By Vafa Ismayilova
Armenian Security Council Secretary Armen Grigoryan has accused former Foreign Minister Ara Ayvazyan of denying the fact that Yerevan owns maps of mined areas in formerly occupied Azerbaijani territories, the Armenian media reported on June 22.
"Until May 27, the issue of prisoners [Armenian saboteurs detained after the Karabakh peace deal signed in November 2020] was not decided. Ayvazyan told our partners that the maps of mined fields that we have already handed over [to Baku] do not exist. And when he resigned, this issue was resolved," Grigoryan said.
He believes that the ex-minister had no desire to solve security issues.
“Don’t you have a question why the problem was not solved for a long time, but as soon as he resigned and stopped participating in the negotiations, it was resolved?” Grigoryan questioned.
Asked whether the Armenian authorities will continue to hand over the mine maps to Azerbaijan for the return of other detainees, Grigoryan replied that the government is ready to respond to any constructive actions in the same way.
On May 27, Ayvazyan resigned after Armenian Prime Minister Nikol Pashinyan announced a plan to de-escalate the tension in relations with Azerbaijan.
On June 12, Baku and Yerevan agreed on the handover of 15 Armenian detainees in exchange for mine maps of Azerbaijan's Aghdam region.
Baku highly evaluated the role of all international actors - Georgian Prime Minister Irakli Garibashvili, US Secretary of State Antony Blinken, Acting Assistant Secretary of State for European and Eurasian Affairs Philip Reeker, European Council President Charles Michel and the Swedish chairmanship of the OSCE for their contribution to the process.
The ministry said that obtaining mine maps will save the lives and health of tens of thousands of Azerbaijani citizens, including demining workers, and accelerate the reconstruction projects initiated by Azerbaijani President Ilham Aliyev in Aghdam and the return of IDPs.

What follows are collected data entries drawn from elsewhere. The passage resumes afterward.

Relaxed crystal structures

CeCoC2 (Cc), relaxed in r2SCAN:
{"group": "Cc", "cell": {"a": 5.321, "b": 5.326, "c": 7.349, "beta": 101.09}, "sites": [["Ce", "4a", 0, 0.0671, 0], ["Co", "4a", 0.0553, 0.4302, 0.6946], ["C", "4a", 0.3271, 0.1817, 0.7733], ["C", "4a", 0.4811, 0.0758, 0.9267]]}

ScCoC2 (Cc), relaxed in r2SCAN:
{"group": "Cc", "cell": {"a": 4.906, "b": 4.915, "c": 7.208, "beta": 99.18}, "sites": [["Sc", "4a", 0, 0.0647, 0], ["Co", "4a", 0.0577, 0.4345, 0.6942], ["C", "4a", 0.3247, 0.1884, 0.7799], ["C", "4a", 0.4833, 0.0732, 0.9348]]}

YCoC2 (Cc), relaxed in PBE:
{"group": "Cc", "cell": {"a": 5.187, "b": 5.193, "c": 7.315, "beta": 100.66}, "sites": [["Y", "4a", 0, 0.0684, 0], ["Co", "4a", 0.0565, 0.4315, 0.6935], ["C", "4a", 0.3258, 0.1838, 0.7743], ["C", "4a", 0.4822, 0.0744, 0.9287]]}

Sc3CoC4H (Immm), relaxed in PBE:
{"group": "Immm", "cell": {"a": 3.448, "b": 4.383, "c": 11.923}, "sites": [["Sc", "2b", 0.5, 0, 0], ["Sc", "4i", 0, 0, 0.3126], ["Co", "2d", 0, 0.5, 0], ["C", "8l", 0, 0.1646, 0.125], ["H", "2c", 0.5, 0.5, 0]]}

Sc3CoC4H (Immm), relaxed in r2SCAN:
{"group": "Immm", "cell": {"a": 3.439, "b": 4.369, "c": 11.884}, "sites": [["Sc", "2b", 0.5, 0, 0], ["Sc", "4i", 0, 0, 0.3126], ["Co", "2d", 0, 0.5, 0], ["C", "8l", 0, 0.165, 0.1253], ["H", "2c", 0.5, 0.5, 0]]}

YCoC2H (Amm2), relaxed in PBE:
{"group": "Amm2", "cell": {"a": 3.566, "b": 4.515, "c": 6.152}, "sites": [["Y", "2a", 0, 0, 0], ["Co", "2b", 0.5, 0, 0.6227], ["C", "4e", 0.5, 0.1499, 0.3097], ["H", "2a", 0, 0, 0.6188]]}

YCoC2H (Amm2), relaxed in r2SCAN:
{"group": "Amm2", "cell": {"a": 3.559, "b": 4.491, "c": 6.167}, "sites": [["Y", "2a", 0, 0, 0], ["Co", "2b", 0.5, 0, 0.623], ["C", "4e", 0.5, 0.1496, 0.3113], ["H", "2a", 0, 0, 0.62]]}

CaCoC2H (Amm2), relaxed in r2SCAN:
{"group": "Amm2", "cell": {"a": 3.566, "b": 4.572, "c": 6.172}, "sites": [["Ca", "2a", 0, 0, 0], ["Co", "2b", 0.5, 0, 0.6242], ["C", "4e", 0.5, 0.1435, 0.3019], ["H", "2a", 0, 0, 0.624]]}

ScCoC2H (Amm2), relaxed in PBE:
{"group": "Amm2", "cell": {"a": 3.352, "b": 4.458, "c": 5.94}, "sites": [["Sc", "2a", 0, 0, 0], ["Co", "2b", 0.5, 0, 0.6212], ["C", "4e", 0.5, 0.1516, 0.3047], ["H", "2a", 0, 0, 0.6137]]}

LaCoC2H (Amm2), relaxed in r2SCAN:
{"group": "Amm2", "cell": {"a": 3.81, "b": 4.579, "c": 6.377}, "sites": [["La", "2a", 0, 0, 0], ["Co", "2b", 0.5, 0, 0.6238], ["C", "4e", 0.5, 0.1464, 0.3155], ["H", "2a", 0, 0, 0.6234]]}

Relaxed point defects in Ti3Pt7 (C2/m)

Each is one defect in a periodic cell, named by the atoms that it adds and removes. Nearby atoms may have rearranged, and its site needn't be the most stable one. Unless it was free, the lattice is the bulk crystal's, which may come from another functional.

One interstitial Be atom (BePt56Ti24, net moment 4.2 μB), relaxed in r2SCAN with the lattice free:
81
Lattice="1.1457 -7.8994 -5.4351 -1.1457 -7.8994 5.4351 -14.2548 0 -0.0203" pbc="T T T"
Pt -10.361 -7.923 -4.824
Pt -7.575 -7.902 -4.393
Pt -11.862 -5.926 -3.857
Pt -11.958 -9.888 -3.767
Pt -4.859 -7.908 -3.758
Ti -9.184 -9.853 -3.402
Ti -2.115 -7.907 -3.394
Ti -9.183 -5.926 -3.381
Pt -6.552 -9.879 -2.734
Pt 0.575 -8.038 -2.724
Pt -6.552 -5.926 -2.734
Be 0.575 -5.926 -2.724
Ti -11.029 -11.845 -2.057
Ti -3.921 -9.853 -2.066
Ti -10.989 -7.907 -2.075
Ti -3.921 -5.926 -2.087
Ti -10.989 -3.946 -2.075
Pt -8.267 -11.856 -1.72
Pt -1.146 -9.888 -1.701
Pt -8.245 -7.908 -1.71
Pt -8.245 -3.944 -1.71
Pt -1.242 -5.926 -1.612
Pt -12.657 -13.826 -1.107
Pt -5.534 -11.848 -1.083
Pt -12.641 -9.898 -1.071
Pt -5.529 -7.902 -1.076
Pt -5.529 -3.951 -1.076
Pt -12.641 -1.954 -1.071
Pt -12.539 -5.926 -0.964
Pt -9.866 -13.826 -0.684
Pt -2.75 -11.835 -0.695
Pt -9.842 -9.876 -0.668
Pt -9.842 -1.977 -0.668
Pt -2.743 -7.923 -0.644
Pt -9.795 -5.926 -0.643
Pt -2.743 -3.93 -0.644
Ti -7.145 -13.826 -0.023
Ti 0 -11.84 -0.027
Ti -7.125 -9.876 -0.017
Ti -14.25 -7.912 -0.006
Ti -7.105 -5.926 -0.01
Ti -14.25 -3.941 -0.006
Ti -7.125 -1.977 -0.017
Pt -4.455 -13.826 0.61
Pt -11.507 -11.829 0.611
Pt -4.408 -9.876 0.634
Pt -4.408 -1.977 0.634
Pt -11.5 -7.917 0.662
Pt -4.384 -5.926 0.65
Pt -11.5 -3.935 0.662
Pt -1.711 -13.826 0.931
Pt -8.72 -11.85 1.042
Pt -1.608 -9.854 1.038
Pt -1.608 -1.999 1.038
Pt -8.716 -7.904 1.05
Pt -1.593 -5.926 1.074
Pt -8.716 -3.949 1.05
Pt -6.004 -11.844 1.677
Pt -13.103 -9.864 1.668
Pt -5.983 -7.896 1.687
Pt -13.102 -5.926 1.7
Pt -5.983 -3.956 1.687
Ti -3.261 -11.845 2.041
Ti -10.329 -9.899 2.033
Ti -3.22 -7.907 2.024
Ti -10.321 -5.926 2.016
Ti -3.22 -3.945 2.024
Pt -0.57 -11.714 2.711
Pt -7.698 -9.873 2.701
Pt -0.57 -7.903 2.711
Pt -7.698 -5.926 2.701
Pt -0.57 -3.949 2.711
Ti -5.066 -9.899 3.369
Ti -12.175 -7.907 3.378
Ti -5.074 -5.926 3.386
Pt -2.292 -9.864 3.734
Pt -9.413 -7.896 3.715
Pt -2.294 -5.926 3.702
Pt -6.68 -7.904 4.352
Pt -3.895 -7.917 4.74
Ti -1.146 -7.912 5.408

Relaxed surfaces of MgMnGe (P4/nmm)

Miller indices refer to the conventional cell with roughly a = 4.0 Å, c = 6.6 Å. A slab's termination, or an adsorbate's site, needn't be the most stable one. Unless it was free, the lattice is the bulk crystal's, which may come from another functional.

A (100) slab (6 Ge, 6 Mg and 6 Mn atoms), relaxed in RPBE:
18
Lattice="4.0234 0 0 0 6.5871 0 0 0 24.3786" pbc="T T F"
Ge 3.018 4.957 7.09
Mn 1.006 6.464 7.221
Mg 3.018 2.267 7.355
Mn 3.018 6.547 9.143
Ge 1.006 1.576 9.179
Mg 1.006 4.353 9.172
Mg 3.018 2.198 11.186
Ge 3.018 4.999 11.198
Mn 1.006 6.579 11.178
Mn 3.018 0.009 13.201
Ge 1.006 1.588 13.181
Mg 1.006 4.39 13.192
Mn 1.006 0.04 15.236
Mg 3.018 2.234 15.207
Ge 3.018 5.011 15.199
Mg 1.006 4.32 17.023
Mn 3.018 0.122 17.157
Ge 1.006 1.63 17.289

A (100) slab with N added as an adsorbate (12 Ge, 12 Mg, 12 Mn and 1 N atoms, net moment 0.4 μB), relaxed in RPBE with the first 18 atoms held:
37
Lattice="4.0234 6.5871 0 -4.0234 6.5871 0 0 0 24.3786" pbc="T T F"
Ge -1.006 4.957 5.84
Ge 3.018 4.957 5.84
Mn -3.018 6.464 5.971
Mn 1.006 6.464 5.971
Mg -1.006 2.267 6.105
Mg -1.006 8.854 6.105
Mg 1.006 4.353 7.922
Mn -1.006 6.547 7.893
Mn 3.018 6.547 7.893
Ge -3.018 8.163 7.929
Ge 1.006 8.163 7.929
Mg 1.006 10.94 7.922
Mg -1.006 2.198 9.936
Ge -1.006 4.999 9.948
Ge 3.018 4.999 9.948
Mn -3.018 6.579 9.928
Mn 1.006 6.579 9.928
Mg -1.006 8.785 9.936
Mg 1.006 4.41 11.94
Ge 1.006 8.148 11.938
Ge -3.018 8.19 11.917
Mg 1.006 10.949 11.934
Mn -1.015 6.591 11.952
Mn 3.027 6.591 11.952
Mg -0.944 2.24 13.91
Ge -1.05 4.99 13.93
Mg -1.068 8.827 13.91
Ge -0.961 11.577 13.93
Mn -3.018 6.633 13.968
Mn 1.006 6.627 14.055
Mg 1.006 4.308 15.836
Mn -0.964 6.734 15.861
Mn 2.976 6.734 15.861
Ge 1.006 8.431 15.962
Mg 1.006 11.254 16.037
N 1.006 6.43 16.095
Ge -3.018 8.162 16.057

A (100) slab with N added as an adsorbate (12 Ge, 12 Mg, 12 Mn and 1 N atoms, net moment 1.6 μB), relaxed in RPBE with the first 18 atoms held:
37
Lattice="4.0234 6.5871 0 -4.0234 6.5871 0 0 0 24.3786" pbc="T T F"
Ge -1.006 4.957 5.84
Ge 3.018 4.957 5.84
Mn -3.018 6.464 5.971
Mn 1.006 6.464 5.971
Mg -1.006 2.267 6.105
Mg -1.006 8.854 6.105
Mg 1.006 4.353 7.922
Mn -1.006 6.547 7.893
Mn 3.018 6.547 7.893
Ge -3.018 8.163 7.929
Ge 1.006 8.163 7.929
Mg 1.006 10.94 7.922
Mg -1.006 2.198 9.936
Ge -1.006 4.999 9.948
Ge 3.018 4.999 9.948
Mn -3.018 6.579 9.928
Mn 1.006 6.579 9.928
Mg -1.006 8.785 9.936
Mn -1.006 6.621 11.896
Ge -3.029 8.175 11.938
Ge 1.017 8.175 11.938
Mg 1.052 4.387 11.957
Mn 3.018 6.577 11.991
Mg 0.959 10.974 11.957
Ge -1.006 5.01 13.791
Mg -1.006 2.224 13.933
Mn -2.989 6.604 13.986
Mn 0.978 6.604 13.986
Mg -1.006 8.825 13.983
Ge 3.018 4.998 14.072
Mn -1.006 6.564 15.833
Mn 3.018 6.753 15.921
Mg 0.746 4.322 15.951
Ge -2.935 8.163 16.019
Ge 0.923 8.163 16.019
Mg 1.265 10.909 15.951
N -1.006 5.242 16.822

A (100) slab (12 Ge, 12 Mg and 12 Mn atoms), relaxed in RPBE with the first 18 atoms held:
36
Lattice="4.0234 6.5871 0 -4.0234 6.5871 0 0 0 24.3786" pbc="T T F"
Ge -1.006 4.957 5.84
Ge 3.018 4.957 5.84
Mn -3.018 6.464 5.971
Mn 1.006 6.464 5.971
Mg -1.006 2.267 6.105
Mg -1.006 8.854 6.105
Mg 1.006 4.353 7.922
Mn -1.006 6.547 7.893
Mn 3.018 6.547 7.893
Ge -3.018 8.163 7.929
Ge 1.006 8.163 7.929
Mg 1.006 10.94 7.922
Mg -1.006 2.198 9.936
Ge -1.006 4.999 9.948
Ge 3.018 4.999 9.948
Mn -3.018 6.579 9.928
Mn 1.006 6.579 9.928
Mg -1.006 8.785 9.936
Mg 1.006 4.392 11.946
Mn -1.006 6.598 11.949
Mn 3.018 6.598 11.949
Ge -3.018 8.178 11.932
Ge 1.006 8.175 11.933
Mg 1.006 10.98 11.946
Ge -1.006 5.016 13.949
Ge 3.018 5.016 13.949
Mg -1.003 2.238 13.957
Mn -3.018 6.63 13.987
Mn 1.006 6.633 13.993
Mg -1.009 8.825 13.957
Mg 1.006 4.326 15.778
Mg 1.006 10.914 15.783
Mn -1.005 6.716 15.905
Mn 3.016 6.716 15.905
Ge -3.018 8.222 16.037
Ge 1.006 8.225 16.041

Over 140 Azerbaijan citizens have been killed or injured in mine explosions since November 10, 2020.
Armenia deliberately and constantly planted mines on Azerbaijani territories, in violation of the 1949 Geneva Convention, thereby being a major threat to regional peace, security and cooperation.
Until the June 12 agreement to hand over 15 Armenian detainees to Armenia in exchange for mine maps for Aghdam, Yerevan refused to provide maps of hundreds of thousands of mines it had planted on the Azerbaijani territories over three decades of occupation.
Azerbaijan's Mine Action Agency defused 7,449 antipersonnel mines, 3,643 anti-tank mines, and 9,033 unexploded munitions from November 10, 2020, to May 31, 2021. In this period, the agency cleared 2,763.5 hectares of mines and unexploded ordnance.
Azerbaijan has made numerous appeals to international organizations and lodged an intergovernmental complaint to the European Court of Human Rights (ECHR) over Armenia's refusal to provide maps of mines in the formerly occupied territories.
The war between Armenia and Azerbaijan ended on November 10 with the signing of a trilateral peace deal by the Azerbaijani, Russian and Armenian leaders.
The peace agreement stipulated the return of Azerbaijan's Armenian-occupied Kalbajar, Aghdam and Lachin regions. Before the signing of the deal, the Azerbaijani army had liberated around 300 villages, settlements, city centres and historic Shusha city. The Azerbaijani army declared a victory against the Armenian troops. The signed agreement obliged Armenia to withdraw its troops from the Azerbaijani lands that it has occupied since the early 1990s.